Marvin Olasky’s World magazine has delivered hard-hitting investigative articles under a journalistic philosophy he calls “biblical objectivity.”Credit...Montinique Monroe for The New York Times
By Ben Smith
- Nov. 14, 2021, 8:20 p.m. ET
When Marvin Olasky gets angry emails from readers — more often than not about an exposé of wrongdoing at an evangelical church, or about a story that reflects poorly on Donald Trump — he has a stock reply.
“We think this is useful to the Church,” he tells disgruntled readers, “because we are also sinners.”
As the longtime editor of World, a Christian news organization that has a website, a biweekly magazine and a set of podcasts, Mr. Olasky has delivered a mix of hard news and watchdog articles about the evangelical realm under a journalistic philosophy he calls “biblical objectivity.”
It involves taking strong stands where the Bible is clear, which has led World to oppose abortion rights and support refugees, he says, and to follow reportable facts where the Bible doesn’t provide clear guidance.
The concept served Mr. Olasky well from 1994, when he became the editor of World, until Nov. 1, 2021, when he submitted his resignation.
He had, he said, received an effective “vote of no confidence” from World’s board, which had recently started a section of the website, World Opinions, without fully consulting him. The new section offers opinion essays on religious issues with the kind of commentary on secular topics like mask mandates, inflation, race and President Biden’s spending plans that can be found on any number of other conservative websites.

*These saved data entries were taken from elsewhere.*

{"formula": "Bi6Sn3AuOs8Ta9", "sg": "P31m", "xc": "ML-DFT (r2SCAN)", "formation energy from the elements [eV/atom]": -0.12}
{"formula": "Tb3CuSiS7", "sg": "P63", "xc": "ML-r2SCAN+rVV10", "formation energy from the elements [eV/atom]": -1.84}
{"formula": "TiZr2Hf2C3Te2", "sg": "C2/m", "xc": "ML-DFT (r2SCAN)", "formation energy from the elements [eV/atom]": -0.99}
{"formula": "HgPdTe", "sg": "Cmmm", "xc": "ML-DFT (r2SCAN)", "formation energy from the elements [eV/atom]": -0.23}
{"formula": "BiSr2Fr2Sb", "sg": "P4mm", "xc": "ML-r2SCAN+rVV10", "formation energy from the elements [eV/atom]": -0.91}
{"formula": "V2Ti2TlKO10", "sg": "Pna2_1", "xc": "ML-r2SCAN+U", "formation energy from the elements [eV/atom]": -2.62}
{"formula": "Pt2InSc3Zr2", "sg": "P6/mmm", "xc": "ML-DFT (r2SCAN)", "formation energy from the elements [eV/atom]": -0.82}
{"formula": "Be3MgO4", "sg": "P-43m", "xc": "ML-hybrid DFT (HSE06)", "formation energy from the elements [eV/atom]": -2.70}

At one level, Mr. Olasky’s departure is just another example of the American news media sinking deeper into polarization, as one more conservative news outlet, which had almost miraculously retained its independence, is conquered by Mr. Trump.
It also marks the end of a remarkable era at a publication that has shaken evangelical churches and related institutions with its deeply reported articles. The far-right writer Dinesh D’Souza resigned in 2012 as president of the King’s College after World reported that he had attended a Christian conference with “a woman not his wife.” In 2020, World reported that several young women had complained that a North Carolina Republican running for Congress, Madison Cawthorn, had exhibited “sexually or verbally aggressive behavior toward them when they were teenagers.” At a time when hot takes get the clicks, these articles offered something old-fashioned and hard for any community to take: accountability reporting.
“I am not interested in the project of a conservative opinion magazine — there are lots out there already and that’s not my vision of World,” Mr. Olasky, 71, told me Thursday in a telephone interview from his home in Austin, Texas.